Graphene, undoubtedly the largest star due to its extraordinary properties in various fields among the 2-D materials, has been intensively employed to design the optical modulators since the first graphene-based modulator has been successfully demonstrated in 2011 [1], [2], [3], [4], [5]. Although enjoying the ultrafast carrier mobility of graphene, graphene-based modulators still suffer from  the  intrinsic resistor–capacitor (RC) delay, to go beyond the bottleneck, various all-optical methods have been introduced and widely implemented in constructing graphene-based modulators [6], [7], [8], [9], [10], [11]. Surface plasmon polariton (SPP) characteristics of graphene have been also incessantly studied and employed to realize the SPP-based graphene modulators in nanophotonics, which are highly demanded in the integrated photonic systems [12], [13], [14], [15], [16], [17]. Nevertheless, no matter for what kind of modulators, outstanding with the features of high modulation speed and efficiency, graphene-based modulators are mostly working in the near-infrared regime and still limited in expanding to the other spectrums such as visible regime  [1], [8], [13].

Recently, with the rapid development of the van der Waals heterostructures based on 2-D materials, the combination of graphene and other 2-D materials has triggered a lot of interests in exploring the new phenomena and potential optical functions [18], [19], [20], [21], [22]. As for black phosphorus (BP) with extraordinary in-plane anisotropy, since its bandgap can be dynamically tuned with the number of layers and extended to the visible regime and mid infrared regime, it may compensate graphene in several applications and help graphene go beyond the intrinsic limits in some spectrums. As a matter of fact, the application of graphene/black phosphorus heterostructure has become a heated topic to be studied, photodetectors, field effect transistors (FET) and absorbers based on graphene/black phosphorus heterostructure are all theoretically and experimentally investigated [23], [24], [25], [26]. Therefore, it occurs to us that by combining black phosphorus with conventional graphene nanostructures, it could help graphene-based modulators to go beyond the waveband limit and work in the visible regime. More interestingly, the graphene/black phosphorus heterostructure can also be served as a SPP structure, which can efficiently enhance the light–matter interaction and produce a marked effect in constructing the modulators. However, up to now, the underlying mechanism of how the incident light angle affects the modulation of graphene/black phosphorus heterostructure is still unexplored. Besides, it is still of great need to determine the crystal orientation of black phosphorus, which may broaden the understanding of how the in-plane anisotropy of black phosphorus and the incident light angle manipulate the whole modulation properties of the graphene/black phosphorus heterostructure.

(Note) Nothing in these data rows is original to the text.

Predictions of a model fitted to DFT for real and hypothetical materials (not first-principles results):

We ran ML-r²SCAN with HSE06 band edges on interstitial H in Al5As3S3 (Pmm2) (under the most favorable growth conditions for the defect) (remark: further charges may be stable) and found that its formation energy ΔEf with the Fermi level at the center of the bandgap is 1.1 eV.
When N on P's site in P4N4Br8 (P42/n) (in the growth that favours it most) is calculated with ML-r²SCAN with HSE06 band edges (remark: further charges may be stable), the formation energy ΔEf with the Fermi level at the center of the bandgap is 4.5 eV.
We ran ML-r²SCAN with HSE06 band edges on interstitial O in CdBi2O4 (P21/c) (in the growth that favours it most) (remark: further charges may be stable) and found that its formation energy ΔEf with the Fermi level at the center of the bandgap is 1.2 eV.
We ran ML-r²SCAN+rVV10 with HSE06 band edges on a F substitutional on Te in Cu2InAlTe4 (I-4) (under the most favorable growth conditions for the defect) (remark: further charges may be stable) and found that its formation energy ΔEf with the Fermi level at the center of the bandgap is 2.4 eV.
We ran an ML model of the study of a defect (r²SCAN, against HSE06's band edges) on interstitial C in FrK2Cu3P2 (R-3m) (remark: further charges may be stable) and found that its E_f(defect) at EF = (EV + EC)/2 for the most favorable chemical potentials is 3.9 eV.
We ran ML-r²SCAN with HSE06 band edges on a vacant Pt site in Nb2Pt3Se8 (Pbam) (under the most favorable growth conditions for the defect) (remark: further charges may be stable) and found that its formation energy ΔEf with the Fermi level at the center of the bandgap is 1.2 eV.
We ran ML-r²SCAN with HSE06 band edges on a Ho substitutional on Zn in ordered ZnSe0.75S0.25 (R3m) (under the most favorable growth conditions for the defect) (remark: further charges may be stable) and found that its formation energy ΔEf with the Fermi level at the center of the bandgap is 0.9 eV.
When a Nd substitutional on Ca in calcium magnesium nitride (P-3m1) (under the most favorable growth conditions for the defect) is calculated with ML-r²SCAN with HSE06 band edges (remark: further charges may be stable), the formation energy ΔEf with the Fermi level at the center of the bandgap is 0.1 eV.
When a W substitutional on Al in calcium pentafluoroaluminate (C2/c) (under the most favorable growth conditions for the defect) is calculated with ML-r²SCAN with HSE06 band edges (remark: further charges may be stable), the formation energy ΔEf with the Fermi level at the center of the bandgap is 1.1 eV.
When a Ti substitutional on Zn in ordered Mg0.75Zn0.25Te (P-43m) (under the most favorable growth conditions for the defect) is calculated with ML-r²SCAN+rVV10 with HSE06 band edges (remark: further charges may be stable), the formation energy ΔEf with the Fermi level at the center of the bandgap is 1.1 eV.
When interstitial H in Na2CdSnSe2S2 (C2) is calculated with an ML model of the study of a defect (r²SCAN+rVV10, against HSE06's band edges) (remark: further charges may be stable), the E_f(defect) at EF = (EV + EC)/2 for the most favorable chemical potentials is 1.1 eV.
When interstitial H in strontium metasilicate (C2/c) is calculated with an ML model of the study of a defect (r²SCAN, against HSE06's band edges, with one trapped carrier's self-interaction removed) (remark: further charges may be stable), the E_f(defect) at EF = (EV + EC)/2 for the most favorable chemical potentials is 1.1 eV.
We ran ML-r²SCAN with HSE06 band edges on a vacant Se site in silver selenogallate (I-42d) (under the most favorable growth conditions for the defect) (remark: further charges may be stable) and found that its formation energy ΔEf with the Fermi level at the center of the bandgap is 1.8 eV.
We ran an ML model of the study of a defect (r²SCAN, against HSE06's band edges) on a Cd substitutional on N in aluminium nitride (P6_3mc) (remark: further charges may be stable) and found that its E_f(defect) at EF = (EV + EC)/2 for the most favorable chemical potentials is 6.5 eV.
We ran an ML model of the study of a defect (r²SCAN+rVV10, against HSE06's band edges, with one trapped carrier's self-interaction removed) on a Te substitutional on I in Ge3I4Br2 (P-3m1) (remark: further charges may be stable) and found that its E_f(defect) at EF = (EV + EC)/2 for the most favorable chemical potentials is 0.1 eV.
When interstitial Ni in Ag2HgGeTe2S2 (C2) is calculated with an ML model of the study of a defect (r²SCAN+rVV10, against HSE06's band edges) (remark: further charges may be stable), the E_f(defect) at EF = (EV + EC)/2 for the most favorable chemical potentials is 1.3 eV.
We ran ML-r²SCAN+rVV10 with HSE06 band edges on a native Ga interstitial in gallium(III) antimonide (P6_3mc) (under the most favorable growth conditions for the defect) (remark: further charges may be stable) and found that its formation energy ΔEf with the Fermi level at the center of the bandgap is 1.6 eV.
When an O substitutional on Sb in diantimony triselenide (Pnma) (under the most favorable growth conditions for the defect) is calculated with ML-r²SCAN+rVV10 with HSE06 band edges (remark: further charges may be stable), the formation energy ΔEf with the Fermi level at the center of the bandgap is 1.0 eV.
When Nb on Zr's site in K2ZrSi3O9 (P63/m) (in the growth that favours it most) is calculated with ML-r²SCAN with HSE06 band edges (remark: further charges may be stable), the formation energy ΔEf with the Fermi level at the center of the bandgap is -0.3 eV.
We ran ML-r²SCAN+rVV10 with HSE06 band edges on a vacant Mg site in Mg2Be3CdHg2S8 (P-1) (under the most favorable growth conditions for the defect) (remark: further charges may be stable) and found that its formation energy ΔEf with the Fermi level at the center of the bandgap is 1.3 eV.
We ran an ML model of the study of a defect (r²SCAN, against HSE06's band edges) on interstitial H in KInHgSeS2 (Fddd) (remark: further charges may be stable) and found that its E_f(defect) at EF = (EV + EC)/2 for the most favorable chemical potentials is 1.0 eV.
When As on S's site in Ag3SbS4 (Pmn21) (in the growth that favours it most) is calculated with ML-r²SCAN with HSE06 band edges (remark: further charges may be stable), the formation energy ΔEf with the Fermi level at the center of the bandgap is 1.6 eV.
When a Dy substitutional on Zn in zinc(II) carbonate (R-3c) (under the most favorable growth conditions for the defect) is calculated with ML-r²SCAN with HSE06 band edges (remark: further charges may be stable), the formation energy ΔEf with the Fermi level at the center of the bandgap is 0.9 eV.
When a Ce substitutional on Mg in zincblende magnesium telluride is calculated with an ML model of the study of a defect (r²SCAN+rVV10, against HSE06's band edges) (remark: further charges may be stable), the E_f(defect) at EF = (EV + EC)/2 for the most favorable chemical potentials is 1.2 eV.
We ran ML-r²SCAN with HSE06 band edges on a vacant Al site in Ba2Al2Se5 (I-42m) (under the most favorable growth conditions for the defect) (remark: further charges may be stable) and found that its formation energy ΔEf with the Fermi level at the center of the bandgap is 0.6 eV.
We ran ML-r²SCAN with HSE06 band edges on an In-on-Ga antisite in AcIn7Ga7P15 (P-3m1) (under the most favorable growth conditions for the defect) (remark: further charges may be stable) and found that its formation energy ΔEf with the Fermi level at the center of the bandgap is -0.1 eV.
We ran ML-r²SCAN with HSE06 band edges on a Nb substitutional on W in yttrium oxytungstate (P2_12_12_1) (under the most favorable growth conditions for the defect) (remark: further charges may be stable) and found that its formation energy ΔEf with the Fermi level at the center of the bandgap is 0.8 eV.
We ran ML-r²SCAN with HSE06 band edges on a Pd substitutional on Lu in La3LuO6 (R3) (under the most favorable growth conditions for the defect) (remark: further charges may be stable) and found that its formation energy ΔEf with the Fermi level at the center of the bandgap is 1.0 eV.
When an As-on-Al antisite in GaAl2As3 (Cc) (under the most favorable growth conditions for the defect) is calculated with ML-r²SCAN with HSE06 band edges (remark: further charges may be stable), the formation energy ΔEf with the Fermi level at the center of the bandgap is 1.7 eV.
We ran ML-r²SCAN+rVV10 with HSE06 band edges on interstitial Li in plumbous oxide (P4/nmm) (under the most favorable growth conditions for the defect) (remark: further charges may be stable) and found that its formation energy ΔEf with the Fermi level at the center of the bandgap is 1.1 eV.
When a vacant S site in AuCrSnS3 (Cmcm) is calculated with an ML model of the study of a defect (r²SCAN, against HSE06's band edges) (remark: further charges may be stable), the E_f(defect) at EF = (EV + EC)/2 for the most favorable chemical potentials is 1.5 eV.
We ran ML-r²SCAN+rVV10 with HSE06 band edges on a Fe substitutional on Mg in Cu2MgGeTe4 (I-42m) (under the most favorable growth conditions for the defect) (remark: further charges may be stable) and found that its formation energy ΔEf with the Fermi level at the center of the bandgap is 0.4 eV.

In this article, an all-optical plasmonic modulator based on graphene/black phosphorus heterostructure is proposed, which exhibits the angle-dependent tunability and can operate in the visible regime. The mechanism of all-optical SPP modulation characteristics within the visible regime for the proposed heterostructure is investigated in details. Results show that by simply adjusting the incident light angle of black phosphorus, large extinction ratio (ER) from 25 dB to 55 dB can be obtained within the visible regime. This proposed plasmonic modulator may find great applications in realizing tunable and angle-dependent devices based on 2-D materials in future nanophotonics.